:: What is expected ::
Please check every line of the listing for "structure" and copy each line where it is found.

:: Input data ::
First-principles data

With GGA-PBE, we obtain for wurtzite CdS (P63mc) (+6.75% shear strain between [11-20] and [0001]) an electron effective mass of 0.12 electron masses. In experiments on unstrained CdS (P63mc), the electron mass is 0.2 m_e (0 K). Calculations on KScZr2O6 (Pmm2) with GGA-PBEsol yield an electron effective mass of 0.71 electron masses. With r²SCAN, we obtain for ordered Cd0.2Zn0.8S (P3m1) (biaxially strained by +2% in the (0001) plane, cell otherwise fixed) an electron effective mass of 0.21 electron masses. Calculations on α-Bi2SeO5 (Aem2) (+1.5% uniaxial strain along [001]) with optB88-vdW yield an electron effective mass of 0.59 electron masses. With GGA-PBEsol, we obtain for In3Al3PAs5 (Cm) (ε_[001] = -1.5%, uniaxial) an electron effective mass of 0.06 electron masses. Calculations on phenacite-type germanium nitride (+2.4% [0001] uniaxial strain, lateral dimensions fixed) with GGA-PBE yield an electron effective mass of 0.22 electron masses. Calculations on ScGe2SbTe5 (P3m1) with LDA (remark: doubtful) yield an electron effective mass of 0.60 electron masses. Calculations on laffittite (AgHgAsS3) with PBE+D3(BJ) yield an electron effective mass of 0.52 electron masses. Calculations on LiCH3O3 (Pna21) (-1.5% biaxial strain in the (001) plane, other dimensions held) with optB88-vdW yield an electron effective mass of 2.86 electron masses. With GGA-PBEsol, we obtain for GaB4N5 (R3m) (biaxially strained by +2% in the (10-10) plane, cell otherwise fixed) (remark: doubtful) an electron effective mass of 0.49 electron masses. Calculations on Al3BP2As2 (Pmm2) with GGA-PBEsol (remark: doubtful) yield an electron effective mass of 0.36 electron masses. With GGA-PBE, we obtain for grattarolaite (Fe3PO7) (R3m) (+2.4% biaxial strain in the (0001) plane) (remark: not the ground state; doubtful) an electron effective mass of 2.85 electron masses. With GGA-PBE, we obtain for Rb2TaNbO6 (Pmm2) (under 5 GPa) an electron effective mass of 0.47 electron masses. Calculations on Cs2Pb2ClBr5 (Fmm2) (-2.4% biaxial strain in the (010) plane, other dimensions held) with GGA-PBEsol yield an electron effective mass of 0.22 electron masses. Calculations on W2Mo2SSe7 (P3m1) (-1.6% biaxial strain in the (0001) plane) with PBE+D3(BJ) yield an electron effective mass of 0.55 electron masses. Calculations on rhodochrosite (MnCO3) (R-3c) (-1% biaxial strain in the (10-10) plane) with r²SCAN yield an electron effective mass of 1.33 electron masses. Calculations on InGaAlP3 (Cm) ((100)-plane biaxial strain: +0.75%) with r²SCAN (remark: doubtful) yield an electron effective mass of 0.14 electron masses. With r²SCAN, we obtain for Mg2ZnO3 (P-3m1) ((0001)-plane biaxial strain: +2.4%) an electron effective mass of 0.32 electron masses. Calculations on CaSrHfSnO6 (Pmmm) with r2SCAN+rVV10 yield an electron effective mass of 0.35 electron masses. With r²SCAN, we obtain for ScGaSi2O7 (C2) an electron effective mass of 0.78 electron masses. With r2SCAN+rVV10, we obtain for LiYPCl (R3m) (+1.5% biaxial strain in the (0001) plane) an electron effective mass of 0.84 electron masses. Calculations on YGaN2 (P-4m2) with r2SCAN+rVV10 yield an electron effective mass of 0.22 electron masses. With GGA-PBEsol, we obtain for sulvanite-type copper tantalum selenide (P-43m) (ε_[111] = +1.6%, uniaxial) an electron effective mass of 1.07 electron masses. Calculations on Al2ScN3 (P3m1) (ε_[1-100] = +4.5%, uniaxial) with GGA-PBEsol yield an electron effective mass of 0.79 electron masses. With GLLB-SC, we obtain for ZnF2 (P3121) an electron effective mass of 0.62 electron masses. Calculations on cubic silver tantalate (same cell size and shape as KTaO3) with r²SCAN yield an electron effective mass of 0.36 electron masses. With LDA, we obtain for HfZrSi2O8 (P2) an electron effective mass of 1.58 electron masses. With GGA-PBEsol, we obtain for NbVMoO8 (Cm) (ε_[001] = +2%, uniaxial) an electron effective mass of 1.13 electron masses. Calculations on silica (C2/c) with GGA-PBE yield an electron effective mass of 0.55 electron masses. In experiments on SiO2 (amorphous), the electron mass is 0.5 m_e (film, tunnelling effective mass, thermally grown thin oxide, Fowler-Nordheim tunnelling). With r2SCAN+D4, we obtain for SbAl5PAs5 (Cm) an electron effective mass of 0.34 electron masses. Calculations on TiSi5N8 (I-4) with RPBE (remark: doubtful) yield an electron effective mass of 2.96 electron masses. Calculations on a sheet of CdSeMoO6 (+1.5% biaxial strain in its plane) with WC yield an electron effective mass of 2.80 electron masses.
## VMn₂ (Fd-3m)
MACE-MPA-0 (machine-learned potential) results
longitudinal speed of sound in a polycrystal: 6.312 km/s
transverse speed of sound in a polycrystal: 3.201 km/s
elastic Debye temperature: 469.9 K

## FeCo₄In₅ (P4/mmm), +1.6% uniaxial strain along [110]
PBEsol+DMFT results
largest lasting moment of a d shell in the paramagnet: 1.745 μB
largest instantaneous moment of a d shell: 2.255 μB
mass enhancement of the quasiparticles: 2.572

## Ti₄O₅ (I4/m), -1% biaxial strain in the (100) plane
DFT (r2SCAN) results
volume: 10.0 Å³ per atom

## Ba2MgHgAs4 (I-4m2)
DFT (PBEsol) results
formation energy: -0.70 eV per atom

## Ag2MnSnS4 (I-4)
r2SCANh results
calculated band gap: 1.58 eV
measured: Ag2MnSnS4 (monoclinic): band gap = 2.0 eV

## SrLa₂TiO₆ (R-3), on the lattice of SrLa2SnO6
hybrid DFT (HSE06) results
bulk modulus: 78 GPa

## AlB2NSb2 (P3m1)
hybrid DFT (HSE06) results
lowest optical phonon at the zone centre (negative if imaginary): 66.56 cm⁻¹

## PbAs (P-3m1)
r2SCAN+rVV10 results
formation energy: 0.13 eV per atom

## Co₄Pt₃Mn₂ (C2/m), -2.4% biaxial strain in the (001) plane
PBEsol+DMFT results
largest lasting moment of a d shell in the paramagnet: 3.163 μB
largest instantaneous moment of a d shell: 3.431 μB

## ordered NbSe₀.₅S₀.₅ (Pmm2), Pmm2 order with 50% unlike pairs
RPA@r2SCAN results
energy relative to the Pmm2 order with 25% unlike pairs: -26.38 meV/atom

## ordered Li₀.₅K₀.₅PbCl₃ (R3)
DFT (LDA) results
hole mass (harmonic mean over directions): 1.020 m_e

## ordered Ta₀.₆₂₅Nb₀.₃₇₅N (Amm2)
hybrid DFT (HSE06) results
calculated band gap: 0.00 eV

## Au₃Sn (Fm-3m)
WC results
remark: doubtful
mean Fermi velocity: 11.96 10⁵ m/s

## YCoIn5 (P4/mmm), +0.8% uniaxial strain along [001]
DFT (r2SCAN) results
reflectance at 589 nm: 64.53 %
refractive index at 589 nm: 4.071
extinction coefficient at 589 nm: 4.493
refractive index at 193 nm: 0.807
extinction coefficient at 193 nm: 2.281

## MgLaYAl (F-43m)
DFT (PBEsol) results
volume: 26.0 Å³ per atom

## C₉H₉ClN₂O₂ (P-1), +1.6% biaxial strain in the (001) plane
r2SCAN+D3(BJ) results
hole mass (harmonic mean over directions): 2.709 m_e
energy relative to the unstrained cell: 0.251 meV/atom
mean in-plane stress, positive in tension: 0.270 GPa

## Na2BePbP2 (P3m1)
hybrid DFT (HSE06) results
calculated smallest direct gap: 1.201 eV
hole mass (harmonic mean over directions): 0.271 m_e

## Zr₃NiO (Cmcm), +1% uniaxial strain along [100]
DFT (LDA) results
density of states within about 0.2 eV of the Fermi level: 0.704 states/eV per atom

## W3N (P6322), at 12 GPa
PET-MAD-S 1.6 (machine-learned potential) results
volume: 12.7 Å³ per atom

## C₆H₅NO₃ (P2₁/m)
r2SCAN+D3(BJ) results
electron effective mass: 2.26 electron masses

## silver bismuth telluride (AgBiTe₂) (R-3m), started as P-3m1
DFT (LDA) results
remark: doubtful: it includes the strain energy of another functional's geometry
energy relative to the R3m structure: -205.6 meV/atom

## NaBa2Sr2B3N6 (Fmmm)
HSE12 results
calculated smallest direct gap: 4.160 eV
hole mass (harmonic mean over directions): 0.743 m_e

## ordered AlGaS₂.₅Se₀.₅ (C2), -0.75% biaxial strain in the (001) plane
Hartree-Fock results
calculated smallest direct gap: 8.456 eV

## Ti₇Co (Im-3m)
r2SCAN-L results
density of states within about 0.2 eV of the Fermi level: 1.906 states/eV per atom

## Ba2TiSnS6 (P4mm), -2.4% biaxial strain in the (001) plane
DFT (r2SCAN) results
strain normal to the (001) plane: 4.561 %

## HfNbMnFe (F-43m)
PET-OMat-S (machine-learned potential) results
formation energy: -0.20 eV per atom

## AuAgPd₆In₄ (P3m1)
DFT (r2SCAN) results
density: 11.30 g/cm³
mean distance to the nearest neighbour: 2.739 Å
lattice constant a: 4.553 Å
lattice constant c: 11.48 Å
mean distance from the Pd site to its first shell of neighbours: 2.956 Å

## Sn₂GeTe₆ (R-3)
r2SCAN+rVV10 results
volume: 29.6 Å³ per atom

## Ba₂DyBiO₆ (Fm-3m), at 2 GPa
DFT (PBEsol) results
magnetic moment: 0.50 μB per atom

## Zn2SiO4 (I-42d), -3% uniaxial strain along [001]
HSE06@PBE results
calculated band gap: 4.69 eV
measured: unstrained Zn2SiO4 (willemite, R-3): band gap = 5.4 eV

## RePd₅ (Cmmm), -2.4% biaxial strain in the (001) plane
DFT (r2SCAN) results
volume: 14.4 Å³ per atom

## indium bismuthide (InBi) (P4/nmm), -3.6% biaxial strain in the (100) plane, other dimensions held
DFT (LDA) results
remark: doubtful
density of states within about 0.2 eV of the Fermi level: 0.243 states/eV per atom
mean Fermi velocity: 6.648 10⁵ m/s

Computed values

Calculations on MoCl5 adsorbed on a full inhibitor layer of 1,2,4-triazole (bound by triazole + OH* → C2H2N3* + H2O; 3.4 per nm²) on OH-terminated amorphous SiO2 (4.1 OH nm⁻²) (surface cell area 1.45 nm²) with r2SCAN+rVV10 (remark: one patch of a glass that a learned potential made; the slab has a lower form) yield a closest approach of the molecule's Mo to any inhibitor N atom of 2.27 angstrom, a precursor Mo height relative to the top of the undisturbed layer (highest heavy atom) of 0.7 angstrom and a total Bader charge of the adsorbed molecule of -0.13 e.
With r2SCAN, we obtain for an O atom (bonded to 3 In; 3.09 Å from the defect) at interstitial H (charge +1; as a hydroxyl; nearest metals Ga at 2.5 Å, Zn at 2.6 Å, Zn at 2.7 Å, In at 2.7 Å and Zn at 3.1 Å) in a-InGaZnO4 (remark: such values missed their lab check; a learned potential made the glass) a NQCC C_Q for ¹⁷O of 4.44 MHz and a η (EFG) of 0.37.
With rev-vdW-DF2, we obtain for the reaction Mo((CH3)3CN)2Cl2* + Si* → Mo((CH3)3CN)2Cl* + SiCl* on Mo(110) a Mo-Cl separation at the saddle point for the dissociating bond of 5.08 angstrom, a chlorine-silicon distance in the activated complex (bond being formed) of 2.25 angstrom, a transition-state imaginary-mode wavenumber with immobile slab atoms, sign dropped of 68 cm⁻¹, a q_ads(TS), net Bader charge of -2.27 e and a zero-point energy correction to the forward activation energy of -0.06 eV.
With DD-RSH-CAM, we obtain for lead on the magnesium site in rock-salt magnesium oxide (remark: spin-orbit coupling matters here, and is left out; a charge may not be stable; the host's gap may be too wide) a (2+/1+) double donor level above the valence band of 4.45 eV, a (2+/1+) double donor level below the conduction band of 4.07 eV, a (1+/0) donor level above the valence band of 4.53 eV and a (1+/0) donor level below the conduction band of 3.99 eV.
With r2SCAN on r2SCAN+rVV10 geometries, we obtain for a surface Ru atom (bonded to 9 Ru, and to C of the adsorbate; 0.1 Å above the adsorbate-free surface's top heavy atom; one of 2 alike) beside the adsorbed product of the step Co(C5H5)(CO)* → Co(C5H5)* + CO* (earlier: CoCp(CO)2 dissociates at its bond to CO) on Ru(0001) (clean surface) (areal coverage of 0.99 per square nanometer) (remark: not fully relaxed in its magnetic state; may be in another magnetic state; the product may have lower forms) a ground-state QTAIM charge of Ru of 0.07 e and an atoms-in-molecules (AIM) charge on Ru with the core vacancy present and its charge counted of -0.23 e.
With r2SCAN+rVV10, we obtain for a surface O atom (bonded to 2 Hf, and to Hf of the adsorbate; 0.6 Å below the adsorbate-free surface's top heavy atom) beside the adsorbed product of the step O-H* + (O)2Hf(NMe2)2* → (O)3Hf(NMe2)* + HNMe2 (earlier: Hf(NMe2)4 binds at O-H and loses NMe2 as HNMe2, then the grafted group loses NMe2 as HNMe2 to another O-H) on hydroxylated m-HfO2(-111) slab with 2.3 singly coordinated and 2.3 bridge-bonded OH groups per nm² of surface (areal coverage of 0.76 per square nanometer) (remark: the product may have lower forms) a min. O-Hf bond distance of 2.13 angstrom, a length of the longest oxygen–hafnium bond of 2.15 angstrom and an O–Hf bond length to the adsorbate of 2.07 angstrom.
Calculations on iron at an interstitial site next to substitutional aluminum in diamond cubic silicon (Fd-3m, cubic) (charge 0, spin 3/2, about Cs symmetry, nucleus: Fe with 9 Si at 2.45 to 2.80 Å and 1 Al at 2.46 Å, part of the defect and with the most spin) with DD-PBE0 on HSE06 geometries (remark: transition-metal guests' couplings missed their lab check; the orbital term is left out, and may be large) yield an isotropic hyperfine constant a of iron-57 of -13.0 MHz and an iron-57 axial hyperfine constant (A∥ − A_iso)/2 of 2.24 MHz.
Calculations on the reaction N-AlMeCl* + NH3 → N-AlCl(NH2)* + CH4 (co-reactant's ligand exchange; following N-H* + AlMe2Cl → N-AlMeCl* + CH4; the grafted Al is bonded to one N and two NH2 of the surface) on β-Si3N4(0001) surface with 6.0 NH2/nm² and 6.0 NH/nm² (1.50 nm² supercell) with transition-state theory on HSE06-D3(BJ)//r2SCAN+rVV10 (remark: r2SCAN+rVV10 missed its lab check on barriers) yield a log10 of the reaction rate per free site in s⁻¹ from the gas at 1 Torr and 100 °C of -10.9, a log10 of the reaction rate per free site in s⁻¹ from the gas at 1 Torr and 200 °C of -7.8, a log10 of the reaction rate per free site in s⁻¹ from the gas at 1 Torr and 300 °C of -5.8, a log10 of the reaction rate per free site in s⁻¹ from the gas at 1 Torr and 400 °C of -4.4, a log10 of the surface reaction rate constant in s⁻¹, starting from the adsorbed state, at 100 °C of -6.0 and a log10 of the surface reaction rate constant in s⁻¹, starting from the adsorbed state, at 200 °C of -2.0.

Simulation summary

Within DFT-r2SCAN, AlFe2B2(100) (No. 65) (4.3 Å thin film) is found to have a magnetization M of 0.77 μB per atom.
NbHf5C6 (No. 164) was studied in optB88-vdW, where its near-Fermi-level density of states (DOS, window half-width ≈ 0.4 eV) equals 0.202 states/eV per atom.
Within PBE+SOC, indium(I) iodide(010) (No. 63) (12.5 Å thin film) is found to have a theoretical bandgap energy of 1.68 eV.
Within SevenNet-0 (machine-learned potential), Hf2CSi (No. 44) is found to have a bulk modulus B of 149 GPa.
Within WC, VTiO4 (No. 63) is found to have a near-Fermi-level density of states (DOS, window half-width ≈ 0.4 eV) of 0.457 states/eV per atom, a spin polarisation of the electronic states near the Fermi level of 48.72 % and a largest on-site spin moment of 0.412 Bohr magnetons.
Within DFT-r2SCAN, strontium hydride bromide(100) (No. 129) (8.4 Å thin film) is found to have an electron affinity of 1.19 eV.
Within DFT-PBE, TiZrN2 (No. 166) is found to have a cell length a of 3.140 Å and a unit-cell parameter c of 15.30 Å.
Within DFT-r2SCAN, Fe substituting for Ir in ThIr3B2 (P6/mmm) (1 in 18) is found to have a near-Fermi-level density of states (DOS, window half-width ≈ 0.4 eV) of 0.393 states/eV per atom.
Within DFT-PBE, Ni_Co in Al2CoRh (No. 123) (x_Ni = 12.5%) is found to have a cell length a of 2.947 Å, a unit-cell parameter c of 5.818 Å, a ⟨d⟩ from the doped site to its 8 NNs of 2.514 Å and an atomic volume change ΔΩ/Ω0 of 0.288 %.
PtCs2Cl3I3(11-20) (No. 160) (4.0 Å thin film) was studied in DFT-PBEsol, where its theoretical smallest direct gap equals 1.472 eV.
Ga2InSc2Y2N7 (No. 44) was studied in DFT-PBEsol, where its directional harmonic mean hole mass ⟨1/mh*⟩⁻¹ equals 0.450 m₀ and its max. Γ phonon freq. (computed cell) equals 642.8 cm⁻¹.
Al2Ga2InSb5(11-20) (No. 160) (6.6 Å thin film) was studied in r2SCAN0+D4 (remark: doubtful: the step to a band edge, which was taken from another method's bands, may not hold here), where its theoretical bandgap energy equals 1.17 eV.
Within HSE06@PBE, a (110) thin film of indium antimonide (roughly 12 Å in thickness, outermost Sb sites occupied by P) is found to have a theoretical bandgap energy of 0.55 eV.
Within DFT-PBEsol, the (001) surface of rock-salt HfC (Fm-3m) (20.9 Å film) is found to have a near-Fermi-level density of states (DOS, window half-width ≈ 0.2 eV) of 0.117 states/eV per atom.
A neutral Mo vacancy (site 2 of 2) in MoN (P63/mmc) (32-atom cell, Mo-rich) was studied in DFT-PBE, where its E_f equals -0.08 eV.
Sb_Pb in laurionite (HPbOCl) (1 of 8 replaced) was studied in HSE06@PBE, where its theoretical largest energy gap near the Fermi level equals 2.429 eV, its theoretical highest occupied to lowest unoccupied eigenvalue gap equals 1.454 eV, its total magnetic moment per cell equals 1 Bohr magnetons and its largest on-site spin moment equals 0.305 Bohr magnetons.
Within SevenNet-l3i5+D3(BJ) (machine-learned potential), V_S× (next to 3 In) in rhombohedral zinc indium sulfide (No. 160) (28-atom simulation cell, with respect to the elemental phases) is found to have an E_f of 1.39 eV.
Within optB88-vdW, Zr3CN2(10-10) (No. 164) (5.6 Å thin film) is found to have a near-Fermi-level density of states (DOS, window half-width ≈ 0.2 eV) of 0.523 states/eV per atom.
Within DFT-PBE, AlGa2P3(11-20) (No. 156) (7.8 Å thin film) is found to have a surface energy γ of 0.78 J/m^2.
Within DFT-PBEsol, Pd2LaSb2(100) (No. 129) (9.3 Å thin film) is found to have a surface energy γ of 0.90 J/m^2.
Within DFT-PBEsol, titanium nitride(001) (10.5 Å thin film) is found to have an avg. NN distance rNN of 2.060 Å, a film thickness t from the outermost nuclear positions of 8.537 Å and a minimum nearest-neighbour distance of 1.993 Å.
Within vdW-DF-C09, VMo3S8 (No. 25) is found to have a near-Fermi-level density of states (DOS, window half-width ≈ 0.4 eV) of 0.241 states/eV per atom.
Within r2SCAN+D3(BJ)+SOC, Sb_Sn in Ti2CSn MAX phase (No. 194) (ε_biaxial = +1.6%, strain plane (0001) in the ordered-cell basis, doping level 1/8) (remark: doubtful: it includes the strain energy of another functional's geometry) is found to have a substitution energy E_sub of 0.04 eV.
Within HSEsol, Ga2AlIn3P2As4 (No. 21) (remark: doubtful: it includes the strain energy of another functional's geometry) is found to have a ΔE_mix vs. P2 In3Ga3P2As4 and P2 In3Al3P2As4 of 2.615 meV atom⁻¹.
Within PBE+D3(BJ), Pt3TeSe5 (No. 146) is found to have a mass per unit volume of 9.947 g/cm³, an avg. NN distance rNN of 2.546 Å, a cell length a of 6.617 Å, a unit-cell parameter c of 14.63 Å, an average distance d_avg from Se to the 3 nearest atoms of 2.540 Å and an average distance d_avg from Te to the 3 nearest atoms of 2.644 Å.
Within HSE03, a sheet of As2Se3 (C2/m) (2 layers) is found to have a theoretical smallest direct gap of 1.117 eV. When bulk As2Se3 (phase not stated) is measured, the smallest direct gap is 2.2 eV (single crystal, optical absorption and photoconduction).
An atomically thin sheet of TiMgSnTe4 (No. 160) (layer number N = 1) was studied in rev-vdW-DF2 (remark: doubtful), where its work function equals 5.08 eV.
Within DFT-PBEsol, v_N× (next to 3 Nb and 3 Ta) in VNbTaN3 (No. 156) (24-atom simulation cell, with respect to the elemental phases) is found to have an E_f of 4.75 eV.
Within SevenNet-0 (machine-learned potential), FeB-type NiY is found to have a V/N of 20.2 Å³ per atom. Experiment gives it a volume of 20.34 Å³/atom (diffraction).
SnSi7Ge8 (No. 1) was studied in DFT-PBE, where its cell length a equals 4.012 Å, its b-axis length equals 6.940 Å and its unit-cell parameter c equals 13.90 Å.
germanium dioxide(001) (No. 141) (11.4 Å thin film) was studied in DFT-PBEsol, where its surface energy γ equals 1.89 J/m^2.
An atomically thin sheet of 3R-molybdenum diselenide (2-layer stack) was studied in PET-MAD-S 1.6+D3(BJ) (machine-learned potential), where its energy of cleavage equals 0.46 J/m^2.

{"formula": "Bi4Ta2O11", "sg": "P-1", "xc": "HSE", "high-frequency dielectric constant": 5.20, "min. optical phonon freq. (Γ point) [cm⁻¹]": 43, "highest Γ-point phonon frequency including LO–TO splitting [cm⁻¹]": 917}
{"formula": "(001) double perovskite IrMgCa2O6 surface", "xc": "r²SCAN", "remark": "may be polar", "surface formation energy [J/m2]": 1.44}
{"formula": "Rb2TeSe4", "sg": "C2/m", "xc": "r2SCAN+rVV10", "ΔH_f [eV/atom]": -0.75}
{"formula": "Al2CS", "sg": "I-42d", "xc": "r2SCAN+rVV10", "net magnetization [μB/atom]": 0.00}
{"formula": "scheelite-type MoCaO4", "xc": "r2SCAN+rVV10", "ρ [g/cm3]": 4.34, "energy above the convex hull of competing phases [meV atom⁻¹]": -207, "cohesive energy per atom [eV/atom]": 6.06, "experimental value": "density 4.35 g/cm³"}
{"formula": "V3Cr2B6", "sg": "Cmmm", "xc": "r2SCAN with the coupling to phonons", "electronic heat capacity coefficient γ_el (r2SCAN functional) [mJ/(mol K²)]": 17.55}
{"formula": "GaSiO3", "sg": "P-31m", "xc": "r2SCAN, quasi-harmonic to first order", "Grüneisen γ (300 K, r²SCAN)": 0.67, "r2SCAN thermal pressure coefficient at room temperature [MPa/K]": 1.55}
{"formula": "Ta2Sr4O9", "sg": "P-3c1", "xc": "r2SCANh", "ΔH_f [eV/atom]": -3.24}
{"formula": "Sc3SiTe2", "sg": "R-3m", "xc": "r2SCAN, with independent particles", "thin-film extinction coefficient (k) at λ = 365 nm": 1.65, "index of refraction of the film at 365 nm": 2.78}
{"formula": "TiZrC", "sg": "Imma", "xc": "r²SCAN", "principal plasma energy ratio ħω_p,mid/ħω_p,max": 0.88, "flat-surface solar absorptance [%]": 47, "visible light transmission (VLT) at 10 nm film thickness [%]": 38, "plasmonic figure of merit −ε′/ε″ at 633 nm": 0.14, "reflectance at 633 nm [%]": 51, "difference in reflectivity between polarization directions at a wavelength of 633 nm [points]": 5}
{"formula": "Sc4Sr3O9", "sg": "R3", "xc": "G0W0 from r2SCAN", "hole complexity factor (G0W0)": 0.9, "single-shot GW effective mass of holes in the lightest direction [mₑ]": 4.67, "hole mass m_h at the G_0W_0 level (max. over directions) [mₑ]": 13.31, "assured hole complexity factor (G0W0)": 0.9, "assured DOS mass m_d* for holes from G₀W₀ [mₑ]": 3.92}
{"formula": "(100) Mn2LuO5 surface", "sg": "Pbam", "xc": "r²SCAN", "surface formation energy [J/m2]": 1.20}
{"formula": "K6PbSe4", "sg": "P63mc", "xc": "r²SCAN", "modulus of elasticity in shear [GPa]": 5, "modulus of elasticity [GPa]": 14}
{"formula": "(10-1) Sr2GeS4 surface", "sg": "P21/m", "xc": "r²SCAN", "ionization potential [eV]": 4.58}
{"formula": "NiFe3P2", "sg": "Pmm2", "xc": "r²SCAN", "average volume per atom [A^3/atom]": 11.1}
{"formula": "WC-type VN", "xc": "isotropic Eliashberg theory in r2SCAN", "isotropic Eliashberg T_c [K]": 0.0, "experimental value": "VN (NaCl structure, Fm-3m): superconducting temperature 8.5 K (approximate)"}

:: Answer to this problem ::
energy relative to the R3m structure: -205.6 meV/atom
{"formula": "WC-type VN", "xc": "isotropic Eliashberg theory in r2SCAN", "isotropic Eliashberg T_c [K]": 0.0, "experimental value": "VN (NaCl structure, Fm-3m): superconducting temperature 8.5 K (approximate)"}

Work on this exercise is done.